§ **The problem**
Using the newsgroup-style exchange below about iterating over combinations, answer these:
1. What does the first message want to avoid?
2. What is the name of the function defined in the reply?
3. To what value is the combo-mask variable initialized in the closure that the reply describes?

§ **Given text**
*****

Greetings!
I'd like an iterator over all the combinations of the elements of a set
(stored as, say, a list). I know the recursive definition of the set
of all combinations of a set, but I'd like to avoid the combinatorial
space explosion of actually _constructing_ the set of all combinations.
Is there an easy way of defining such an iterator using, say,
continuations?
Can this idea be extended, say via a macro, so that I can automatically
transform any process that creates successive data from one or more
data into an iterator?
mfh
············@gmail.com wrote:
> Greetings!
>
> I'd like an iterator over all the combinations of the elements of a set
> (stored as, say, a list). I know the recursive definition of the set
> of all combinations of a set, but I'd like to avoid the combinatorial
> space explosion of actually _constructing_ the set of all combinations.
>
>
> Is there an easy way of defining such an iterator using, say,
> continuations?
>
This suggests how to express the iteration position as an integer:
(defun all-combos (list)
(loop for combo-mask upfrom 1 below (expt 2 (length list))
do (print (loop for e-bit = 1 then (ash e-bit 1)
for e in list
when (logtest e-bit combo-mask)
collect e))))
A continuable iterator (left as an exercise) is just a closure over a
combo-mask variable initialized to zero and incremented on each call. (I
just made that last bit up without thinking too hard.)
> Can this idea be extended, say via a macro, so that I can automatically
> transform any process that creates successive data from one or more
> data into an iterator?

*****

§ **Given information**
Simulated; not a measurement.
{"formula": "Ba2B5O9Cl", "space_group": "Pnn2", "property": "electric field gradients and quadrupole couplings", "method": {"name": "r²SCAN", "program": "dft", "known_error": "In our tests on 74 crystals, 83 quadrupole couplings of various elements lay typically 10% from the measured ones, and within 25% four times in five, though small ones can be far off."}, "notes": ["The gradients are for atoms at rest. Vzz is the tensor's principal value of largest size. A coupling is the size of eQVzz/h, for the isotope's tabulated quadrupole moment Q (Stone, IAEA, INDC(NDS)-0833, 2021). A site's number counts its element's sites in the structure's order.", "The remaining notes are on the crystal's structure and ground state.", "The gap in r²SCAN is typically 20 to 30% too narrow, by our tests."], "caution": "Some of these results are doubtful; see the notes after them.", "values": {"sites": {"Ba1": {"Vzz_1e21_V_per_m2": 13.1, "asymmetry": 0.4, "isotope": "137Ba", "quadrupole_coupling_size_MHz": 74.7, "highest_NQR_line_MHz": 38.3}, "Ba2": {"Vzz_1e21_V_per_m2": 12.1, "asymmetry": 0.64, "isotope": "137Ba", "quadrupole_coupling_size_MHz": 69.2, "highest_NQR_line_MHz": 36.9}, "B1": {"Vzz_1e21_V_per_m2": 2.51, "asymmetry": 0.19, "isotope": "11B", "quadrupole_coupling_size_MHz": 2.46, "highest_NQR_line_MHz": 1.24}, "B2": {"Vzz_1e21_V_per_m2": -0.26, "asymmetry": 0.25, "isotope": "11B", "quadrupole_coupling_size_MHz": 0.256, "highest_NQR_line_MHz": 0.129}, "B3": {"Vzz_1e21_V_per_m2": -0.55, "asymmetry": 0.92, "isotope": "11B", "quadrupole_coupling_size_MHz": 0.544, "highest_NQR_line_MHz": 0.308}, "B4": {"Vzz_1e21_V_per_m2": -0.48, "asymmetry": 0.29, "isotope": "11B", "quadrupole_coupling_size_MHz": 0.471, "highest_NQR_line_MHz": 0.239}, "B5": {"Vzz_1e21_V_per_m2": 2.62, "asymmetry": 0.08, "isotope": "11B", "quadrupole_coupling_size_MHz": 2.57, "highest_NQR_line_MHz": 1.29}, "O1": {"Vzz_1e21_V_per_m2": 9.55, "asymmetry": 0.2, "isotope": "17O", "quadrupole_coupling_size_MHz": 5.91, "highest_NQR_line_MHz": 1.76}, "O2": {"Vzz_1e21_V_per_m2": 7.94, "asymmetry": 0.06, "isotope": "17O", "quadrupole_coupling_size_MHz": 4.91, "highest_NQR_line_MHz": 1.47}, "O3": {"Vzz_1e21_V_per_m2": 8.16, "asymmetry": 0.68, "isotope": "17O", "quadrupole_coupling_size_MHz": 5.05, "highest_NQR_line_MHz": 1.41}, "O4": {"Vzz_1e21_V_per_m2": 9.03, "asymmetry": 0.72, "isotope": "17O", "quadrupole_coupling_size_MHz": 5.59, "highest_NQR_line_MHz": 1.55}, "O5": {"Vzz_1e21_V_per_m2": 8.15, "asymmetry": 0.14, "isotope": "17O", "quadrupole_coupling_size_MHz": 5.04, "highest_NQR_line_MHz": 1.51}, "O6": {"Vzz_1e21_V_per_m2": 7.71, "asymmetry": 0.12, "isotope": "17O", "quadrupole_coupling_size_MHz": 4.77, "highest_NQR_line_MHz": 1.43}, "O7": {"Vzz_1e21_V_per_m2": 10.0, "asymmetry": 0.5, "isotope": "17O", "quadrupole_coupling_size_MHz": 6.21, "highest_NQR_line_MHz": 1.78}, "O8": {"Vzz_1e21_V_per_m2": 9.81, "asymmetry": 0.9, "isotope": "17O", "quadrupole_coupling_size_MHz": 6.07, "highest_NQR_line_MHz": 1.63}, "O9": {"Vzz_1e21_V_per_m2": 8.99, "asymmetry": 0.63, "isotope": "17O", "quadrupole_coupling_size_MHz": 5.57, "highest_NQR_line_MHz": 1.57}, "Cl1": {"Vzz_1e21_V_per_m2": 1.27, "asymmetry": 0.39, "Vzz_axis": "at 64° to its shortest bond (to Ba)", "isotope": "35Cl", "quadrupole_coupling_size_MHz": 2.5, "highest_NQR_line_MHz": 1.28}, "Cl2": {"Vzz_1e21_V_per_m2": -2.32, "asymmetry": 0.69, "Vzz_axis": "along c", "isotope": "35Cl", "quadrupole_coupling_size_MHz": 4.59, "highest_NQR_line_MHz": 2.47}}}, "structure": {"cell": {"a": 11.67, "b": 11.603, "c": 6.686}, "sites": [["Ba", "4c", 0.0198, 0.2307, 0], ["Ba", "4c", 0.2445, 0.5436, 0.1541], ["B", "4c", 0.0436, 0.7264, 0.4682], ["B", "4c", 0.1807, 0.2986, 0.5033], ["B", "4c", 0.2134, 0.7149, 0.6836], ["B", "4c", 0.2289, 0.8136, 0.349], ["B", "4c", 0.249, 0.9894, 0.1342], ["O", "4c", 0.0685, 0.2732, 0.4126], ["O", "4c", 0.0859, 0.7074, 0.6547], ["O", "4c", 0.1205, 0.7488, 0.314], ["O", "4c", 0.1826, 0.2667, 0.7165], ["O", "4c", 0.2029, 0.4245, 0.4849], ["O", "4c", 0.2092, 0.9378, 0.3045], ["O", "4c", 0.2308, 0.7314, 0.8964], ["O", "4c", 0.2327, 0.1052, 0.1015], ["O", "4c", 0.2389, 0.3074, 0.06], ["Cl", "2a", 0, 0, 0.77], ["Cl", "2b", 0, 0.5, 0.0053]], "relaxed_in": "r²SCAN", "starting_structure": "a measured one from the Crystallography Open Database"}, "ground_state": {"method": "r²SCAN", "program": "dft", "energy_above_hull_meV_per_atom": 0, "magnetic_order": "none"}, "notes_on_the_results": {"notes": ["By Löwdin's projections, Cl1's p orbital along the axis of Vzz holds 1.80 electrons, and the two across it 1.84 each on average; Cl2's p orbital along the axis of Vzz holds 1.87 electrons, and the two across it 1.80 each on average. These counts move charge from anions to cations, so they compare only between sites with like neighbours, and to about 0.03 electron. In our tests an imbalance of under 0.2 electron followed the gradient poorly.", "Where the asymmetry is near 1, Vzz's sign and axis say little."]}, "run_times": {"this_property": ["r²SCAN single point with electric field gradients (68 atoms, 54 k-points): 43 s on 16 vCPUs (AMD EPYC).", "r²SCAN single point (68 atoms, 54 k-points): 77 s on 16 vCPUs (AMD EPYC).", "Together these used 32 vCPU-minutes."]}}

*****

§ **Answer to this task**
1. The combinatorial space explosion of actually constructing the set of all combinations.
2. all-combos
3. Zero.